Now on to the educator data. Our first surprise was that the educators did not agree with each other very strongly (equivalent Spearman’s correlation: 0.400). There were a few mistakes where the educators agreed “no-one makes that mistake”, but these “gimmes” actually boosted the educators’ agreement and accuracy. At the top end, there was little consensus on which were the most accurate couple of mistake categories.
Given this lack of agreement between educators, it is not a big surprise that the educators did not agree strongly with the student data (if all the educators predict fairly different rankings then, automatically, only a small number can be close to the student data, whatever it turns out to be). The average Spearman’s correlation between each educator and the student data was 0.514. This graph is an attempt to show what that looks like:
The diagonal line represents perfect agreement between frequency rank in Blackbox (X axis) and by the educator (Y axis). You can see that the best educator, shown as empty circles, comes pretty close to this ideal. But the educator with the median agreement, shown as black squares, was not really very close — for example, they assigned the 12th rank (of 18) to the mistake that was actually the most frequent. The red pluses are the worst educator, who had a negative correlation to the actual results.
So, educators in general did not predict the ranks very well. But it could be that the less experienced educators in our sample (e.g. around half had less than 5 years experience teaching introductory Java) are dragging down the scores of more experienced teachers.
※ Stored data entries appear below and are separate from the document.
Simulation summary

compound; space group; case; functional; calculated band-gap energy [eV]; observed
hexagonal RbSc2TlSe4; P-6m2, #187; using the RbY2TlSe4 cell parameters; HSE12s; 2.1; -
21H-SiC; P3m1, #156; biaxial ε∥ = +2%, (0001) plane; DFT-HSE06; 2.4; unstrained SiC (4H, P63mc): band gap = 3.23 eV (indirect)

Calculated properties

Q: What does WC give for hexagonal NbP in P-6m2, #187 (biaxially strained by +1.5% in the (0001) plane, cell otherwise fixed)?
A: The density of states within about 0.2 eV of the Fermi level is 0.278 states/eV per atom and the mean Fermi velocity is 3.155 10⁵ m/s.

Computed values

* quartz-type BO<sub>4</sub>P (#154): DFT (PBE) calculated least direct gap 7.13 eV
* CaGeSr (#62): hybrid DFT (HSE06) calculated least direct gap 0.88 eV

Simulation summary

Q: What does DFT-PBEsol give for the (001) surface of Mn2CuAs2O8 (P-1) (12.3 Å film)?
A: The magnetic moment is 0.69 μ_B/atom.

We checked for an effect of (a) experience in teaching, (b) teaching intro programming, or (c) teaching intro programming in Java specifically. And we found… nothing. Experience (measured as a, b or c) had no significant effect on educators’ ability to predict the Blackbox mistake frequencies. In graphical form, here is an example match between experience teaching introductory programming in Java (X axis) and prediction of Blackbox data (Y axis):
A great example of a lack of correlation! If you want more details on the results or exact methodology we used, please read the paper.
So, what can we take from this study? Well, we could take the results and head off on a jolly crusade: “Teachers know very little about the mistakes their students make, and experience is worthless!” But we have explicitly not pushed this interpretation. There are several more plausible reasons for our results. Firstly, I think ranking student mistakes is a difficult task, and one that does not necessarily align well with teacher efficacy. Sadler’s paper looked at whether teachers could predict the likely wrong answer to a specific question; we ask here about most frequent mistakes across a whole term/semester of learning, which is a different challenge. It seems likely that this task is too alien to educators, and thus they all struggle with it, regardless of experience.
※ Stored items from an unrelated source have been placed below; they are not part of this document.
First-principles data

DFT (LDA) gives the (100) surface of Pt2Pd2Ni5 (C2/m) (10.4 Å film) an E_vac − E_F of 5.1 eV.
DFT-r2SCAN gives the Cl_Se defect (site 2 of 3) in Hf2Se3Te (Pm) (1/12 substitution) (remark: doubtful: it includes the strain energy of another functional's geometry) a ΔE_sub of -0.3 eV.
DFT-HSE06 gives the (10-11) surface plane of PdNi2Sn4 (R-3m) (d_slab = 10.6 Å) a theoretical energy gap of 0.0 eV.
optPBE-vdW gives BaSrZn2SiSn (P3m1) a density of states within about 0.2 eV of the Fermi energy of 0.277 states/eV per atom.
DFT-r2SCAN gives the (11-20) surface plane of ilmenite-type CaSnO3 (d_slab = 8.3 Å) an EA of 3.8 eV.
DFT-PBEsol predicts that the Sn_V defect in MgCo2V2O8 (C2/m) (1/4 substitution) has a density of states within about 0.4 eV of the Fermi energy of 0.482 states/eV per atom, an electron spin polarization in an energy window around E_F of -67.55 %, a net magnetic moment of the simulation cell (spin only) of 12.96 Bohr magnetons and a largest on-site spin moment of 2.598 Bohr magnetons.
DFT-HSE06 predicts that Au2CdSiSe4 (Pmn21) has a lattice parameter a of 8.072 Å, a lattice parameter b of 7.777 Å, a unit-cell parameter c of 6.789 Å, a mass per unit volume of 6.626 g/cm³, an average nearest-neighbor distance ⟨d_NN⟩ of 2.377 Å and an average distance between Cd and its 6 nearest neighbours of 2.840 Å.
optPBE-vdW gives the neutral O_i defect in La3InO3 (C2/m) (28-atom cell, chemical potentials of the pure elements) (remark: doubtful: it includes the strain energy of another functional's geometry) a formation enthalpy of -4.5 eV.
PBEsol+DMFT gives the (110) surface plane of MgMnAu2 (P4/mmm) (d_slab = 6.8 Å) a maximum dynamically screened moment of a d shell in the paramagnetic state of 3.882 Bohr magnetons and a largest instantaneous d-shell magnetic moment of 3.946 Bohr magnetons.
PET-OMat-S (machine-learned potential) predicts that Ti6Fe3CoZn2 (I4mm) has a K_0 of 140 GPa.
rev-vdW-DF2 gives the (110) surface plane of SrRhAuGa2 (P4/nmm) (d_slab = 6.5 Å) an E_vac − E_F of 3.8 eV.
DFT-r2SCAN gives the neutral Ru_Hf defect in HfRuRhIn (F-43m) (32-atom supercell) an average outward relaxation of the first-neighbor shell around the defect of -0.029 Å and a largest displacement magnitude among host-lattice atoms of 0.074 Å.
DFT (LDA) gives the (100) surface plane of GeSi3 (P-4m2) (9.7 Å slab, dangling bonds saturated with H) a theoretical energy gap of 1.0 eV.
TM predicts that the (001) surface plane of SrHN (Cmcm) (d_slab = 13.6 Å) has an ionization potential (IP) of 2.6 eV.
DFT-HSE06 predicts that the (110) surface of Sc2Zr2O7 (C2/m) (10.6 Å film) (remark: doubtful: the cells may differ in a second way, such as a distortion that only some of them made, so their differences needn't come from the stated change) has a theoretical energy gap of 5.6 eV.
DFT-PBEsol gives Mg8SiSn3 (Pm-3m) a wavenumber of the lowest-lying optical phonon at the Brillouin zone centre (negative if imaginary) of 74.82 cm-1.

Another factor that came up in comments after the paper presentation (I think by Angelo Kyrilov, but maybe someone else too?) was that it may matter which environment teachers are using to program — IDEs like Eclipse may minimise the incidence of bracket errors when smart bracketing is used, in contrast to BlueJ (which all the students in our data set used). I don’t think this would explain the whole pattern, but in hindsight I wish we had captured this information when we surveyed the educators.
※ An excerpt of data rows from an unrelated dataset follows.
Computed values

HSE06-D3(BJ)//r2SCAN+rVV10 predicts that the etch step (*O)3Si(OH) + HF(g) → (*O)3SiF + H2O(g) (HF replacing OH) on amorphous SiO$_{2}$ surface with 1.4 free OH/nm² (at the Si atom initially coordinated to four O atoms at 1.62, 1.64, 1.64 and 1.66 Å, breaking the 1.62 Å bond, 1.45 nm² supercell) (remark: one patch of a glass that a learned potential made; one site of one small amorphous model; other bonds change too; the surface is metastable, as it has a lower form) has a theoretical post-step slab gap (thin slab, incl. surface states, free of gaseous products) of 6.95 eV, a vacuum-referenced energy of the slab's highest occupied state after reaction and desorption of any volatile product of -8.98 eV and a bottom of the slab's unoccupied states relative to vacuum at the end of the step, with any evolved gas removed of -2.03 eV.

Simulation summary

evGW0@PBEsol run on BiNa2SbO4 in No. 5 finished: theoretical VBM–CBM gap = 2.27 eV
hybrid DFT (HSE06) run on Al4PbBaS8 in No. 89 finished: theoretical VBM–CBM gap = 4.05 eV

Simulation summary

crystal; symmetry; system; method; remark; calculated energy band gap [eV]; measured
WPt4; I4/m; (110) surface, 13.2 Å film; r²SCAN+D3(BJ)-ATM+SOC; -; 0.00; -
TiW3; Fm-3m; (110) surface, 8.9 Å film; DFT-HSE06; -; 0.00; -
Ti2RuNiGe2; Pmn21; (100) surface, 7.6 Å film; DFT-r2SCAN; -; 0.00; -
ThC; -; (001) film, about 8 Å thick, with Y for the outermost Th; DFT-HSE06; -; 0.00; -
Rh2Sn3; P6_3/mmc; (11-20) facet, slab thickness = 6.3 Å; HSE12s; -; 0.00; -
Sr2NiGe2; C2/m; -; DFT-PBEsol; -; 0.00; -
Ga4C3; C2/m; -; r²SCAN0; -; 1.91; -
Zr3Co2PdAl3; P-62m; -; DFT-HSE06; -; 0.00; -
Zr6SiSb2; P-62m; (10-10) facet, slab thickness = 6.5 Å; vdW-DF2; -; 0.00; -
HfAg; P4/nmm; (001) facet, slab thickness = 13.1 Å; r²SCAN+SOC; -; 0.00; -
BaLa2Se3; P-3m1; (10-10) facet, slab thickness = 11.3 Å; r²SCAN+rVV10; -; 0.00; -
YGaI4; C2/m; -; DFT-HSE06; -; 1.84; -
AgCuAl2Se4; Amm2; -; B1WC; -; 1.76; -
Mn2Fe4Co; R3m; -; r²SCAN+rVV10; -; 0.00; -
α-titanium; P6_3/mmc; (10-11) facet, slab thickness = 19.8 Å; DFT (LDA); -; 0.00; bulk Ti (P63/mmc): band gap 0 eV (a metal, no gap)
La2Au; Pnma; (001) facet, slab thickness = 18.8 Å; HSE03; -; 0.00; -
CSi7; C2/m; (100) facet, slab thickness = 7.5 Å; MS-B86bl; -; 0.00; -
CdZn3S4; Cm; (010) facet, slab thickness = 7.7 Å; DFT-PBEsol; -; 2.39; Cd0.25Zn0.75S (alloy, P63mc): band gap 3.2 eV (film, optical absorption)
BaSb2P; C2/m; -; SOGGA11; doubtful: it relaxed to a cell whose proportions differ from the given one's by over 8%; 0.00; -
FrAsH; C2/m; (010) surface, 5.7 Å film; HSEsol; -; 1.16; -
Ag2In3Sn2; C2/m; (100) facet, slab thickness = 8.3 Å; DFT-PBEsol; -; 0.00; -
HfTa4Ir5; P4/mmm; (110) facet, slab thickness = 8.1 Å; HSEsol; -; 0.00; -
Sc4AsPSe2; P2/m; -; r²SCAN+D3(BJ); -; 0.00; -
β-RbCrCl3; -; (100) facet, slab thickness = 18.0 Å; DFT-HSE06; not the ground state; 3.03; -
Rb2NbO3F; I4mm; (100) facet, slab thickness = 6.0 Å; DFT-HSE06; -; 2.65; -
Sn6As2PSe6; C2/m; -; DFT (LDA); -; 0.00; -
Y2IrSi; Amm2; -; HSE12; -; 0.00; -
InAlN2; Pna2_1; (010) facet, slab thickness = 10.0 Å; HSEsol; -; 2.41; Al0.5In0.5N (alloy, wurtzite, P63mc): optical gap 2.56 eV (film, sputtered on sapphire, degenerate n-type 10^20-10^21 cm-3, Burstein-Moss shifted)
Ta11W; Cmmm; (010) facet, slab thickness = 20.8 Å; HISS; -; 0.00; -
SrCa5S6; C2/m; (010) facet, slab thickness = 12.1 Å; DFT-HSE06; -; 3.07; -
TiBi2; Fddd; -; HISS; -; 0.00; -
CoAl3; P63/mmc; -; DFT-HSE06; -; 0.00; -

At the r2SCAN level, Sc2BiSe (R3m, rhombohedral) shows a computed bandgap of 0.00 eV.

We can draw two fairly definite conclusions from our study. Firstly: beware any educator who tells you what the most common mistakes students make are. You’ll get a different answer from their colleague and they are unlikely to be accurate on a wider scale. (They may, of course, be spot on about their own class — but unless you teach their class, that is not really relevant to you.) Secondly: our results for the frequency of different student mistakes, available in the paper, must be surprising. After all, none of our participants predicted them!